For our purposes, Prism can play a very special role in the interpretation of the thousands of pages of literature on the coeducation at Washington and Lee University. Using categories such as pro, con, and indifferent, visitors can effectively categorize whether an artifact is for or against coeducation as a whole. Furthermore, using ratings such as positive, negative, and neutral, users can analyze official statements and decisions, the university can better understand how to craft future decisions in the future to be more readily accepted. Effectively crowd-sourced sentiment analysis, Prism can provide a reliable way to categorize what would be difficult to categorize without extensive interpretation.
Of course, the greatest limitation to the tool for our project is that each text must be OCRed and uploaded separately.
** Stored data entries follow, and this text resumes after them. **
Simulation summary

The Sb$_{Ge}$ defect (site 1 of 2) in 4H-germanium (1-in-32 replacement) was studied in rev-vdW-DF2 (remark: doubtful: it includes the strain energy of another functional's geometry), where its substitution energy E$_{sub}$ equals 0.48 eV.
The neutral V$_{Li}$ defect (site 1 of 2) in Li$_4$Cd$_2$SiGeO$_8$ (No. 6) (relative to the pure elements, supercell of 32 atoms) was studied in DFT-PBEsol, where its formation energy equals 5.38 eV.
Within LAK, the (0 0 1) KSbS$_2$ surface (No. 15) (film 8.8 angstroms in thickness) (remark: doubtful: it includes the strain energy of another functional's geometry) is found to have a surface formation energy of 0.18 J m⁻².
Within PBE+D3(BJ), a 2D slab of In$_2$TeSe (No. 160) (1-layer) is found to have an energy of cleavage of 0.31 J m⁻².
Within DFT (LDA), MoAl$_{12}$ (No. 204) is found to have a N(E) within ~0.4 eV of E$_F$ of 0.326 states/eV per atom.
The neutral V$_{Si}$ defect (site 1 of 3) in GeSi$_7$ (No. 121) (Ge-rich environment, 32 atoms per supercell) was studied in PET-OMAD-S (machine-learned potential), where its formation energy equals 3.28 eV.
Within DFT-r2SCAN, the (0 1 0) RuPdGe$_2$ surface (No. 31) (film 17.4 angstroms in thickness) is found to have an electron work function of 4.80 eV.
The (10-10) surface of CdMgO2 (R-3m) (3.6 Å film) was studied in DFT-r2SCAN, where its ionization potential equals 4.94 eV.
Within SCAN, the (001) surface of CsSi (Cmcm) (9.7 Å film) is found to have an electron work function of 1.80 eV.
the (11$\bar{2}$0) Ga$_3$AlAs$_4$ surface (No. 160) (film 10.0 angstroms in thickness) was studied in HSE06+D3(BJ)-ATM, where its conduction band minimum below the vacuum level equals 4.14 eV.
Within DFT-PBEsol, a 2D slab of TiCrBr$_6$ is found to have a net magnetization of 0.50 Bohr magnetons per atom.
Within r²SCAN+rVV10, a 2D slab of TiS$_2$ (titanium disulphide) (No. 164) (4-layer slab) is found to have a N(E) within ~0.2 eV of E$_F$ of 0.087 states/eV per atom.
The (100) surface of K2HgO2 (I4/mmm) (5.8 Å film) was studied in HSE06@PBE, where its conduction band minimum below the vacuum level equals 2.41 eV.
Within DFT-PBE, Sn$_2$GeSeTe$_2$ (No. 156) is found to have a cell volume per atom of 29.7 Å3/atom.
Sn$_4$Hf$_3$GeN$_8$ (No. 6) was studied in PET-OMat-S (machine-learned potential), where its cell volume per atom equals 16.6 Å3/atom.
Within DFT-PBE, the Ta$_{Hf}$ defect in Hf$_2$SnGeO$_8$ (No. 71) (1-in-6 replacement) is found to have a computed width of the largest electronic gap close to E$_F$ of 1.997 eV and a computed E$_{gap}$ (HOMO-LUMO) of 0.000 eV.
Within DFT-PBE, Ba substituting for Rb in RbMgH3 (Pm-3m) (1 in 8) (remark: doubtful) is found to have a net spin magnetisation per cell of 0.000 μ_B and a maximum local spin moment of 0.000 μ_B.
SnSi$_7$C$_6$Ge$_2$ (No. 6) was studied in DFT-r2SCAN, where its N(E) within ~0.4 eV of E$_F$ equals 0.095 states/eV per atom.
Hf$_2$ZrCN (No. 160) was studied in PET-OMat-S (machine-learned potential), where its incompressibility equals 171 GPa.
Within EAM (force field), Pd (Fm-3m) is found to have a longitudinal sound velocity v$_l$ (polycrystalline) of 4.659 km/s, a v$_t$ (polycrystal) of 2.028 km/s and a Debye temperature (elastic) of 278.2 K. When Pd (Fm-3m) is measured, the longitudinal speed of sound is 4540 m/s, or 4.54 km/s (fcc, 293 K), the transverse speed of sound is 1900 m/s, or 1.9 km/s (fcc) and the Debye temperature is 274 K (low-temperature value).
the (1 1 0) B2 iron monoaluminide surface (film 6.2 angstroms in thickness) was studied in DFT (LDA) (remark: doubtful: it includes the strain energy of another functional's geometry), where its surface formation energy equals 2.62 J m⁻².
Al2NP (R3m) was studied in DFT-HSE06, where its computed bandgap energy equals 0.17 eV.
MgCdZn$_3$Se$_5$ (No. 160) was studied in DFT-PBE, where its unit-cell edge length a equals 4.155 Å and its cell parameter along the c axis equals 51.13 Å.
Within r²SCAN+rVV10, a 2D slab of WMo$_2$S$_3$Se$_3$ (No. 8) (1-layer) (remark: doubtful: it includes the strain energy of another functional's geometry) is found to have a heat of formation of -0.79 eV atom⁻¹.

The tool also is limited to three categories – which although prevents an over-abundance of information – can restrict more complicated questions from being asked. Third, there is not yet an automated way to upload a large amount of texts or download them after they have been interpreted.
Visualization tools help us to understand large data by representing large numbers or juxtapositions with pictures and motion pictures. Cirrus gives users the experience of understanding a text by way of a word cloud. (The tool is a part of a much larger visualization experience from Voyant Tools.)
Above simply providing the most used words in a text, Cirrus also provides users with the option to blacklist (known as a “stop words list” in Cirrus) certain words that may distract from the main points of a text. For instance, running Cirrus on Cirrus’ pre-loaded Shakespeare play database, we find the most prominent words are and, the, to, that, my, and your. However, once the generic stop words list is applied, the most prominent words are thou, shall, king, lord, come, and thee. This is a much more identifiable and helpful list of words to understand Shakespeare.
If we process all of the letters, articles, and reports from coeducation through Cirrus, I predict we will see a special focus on culture and tradition. Of course, we will need to use stop words list that includes coeducation, W&L, Washington and Lee, and a variety of other words that are expected to appear and would not provide us with good insight.
Even after we process texts through Cirrus, we will still face the problem of potentially misleading information. For instance, those who are most impassioned on either side of the coeducation decision may reveal a polarity without displaying the moderate opinions. Furthermore, highlighting the words that appear most in a text may not highlight the sparse opinions that carried the a lot of weight among the W&L community or opinions that could be omitted by sloppy stop listing.
The two tools that I have discussed provide our project with tools that are both pleasing to the eye and allow users to potentially learn something new and surprising. They are not perfect, but the preponderance of each tool’s beneficial effects call for its use on our project.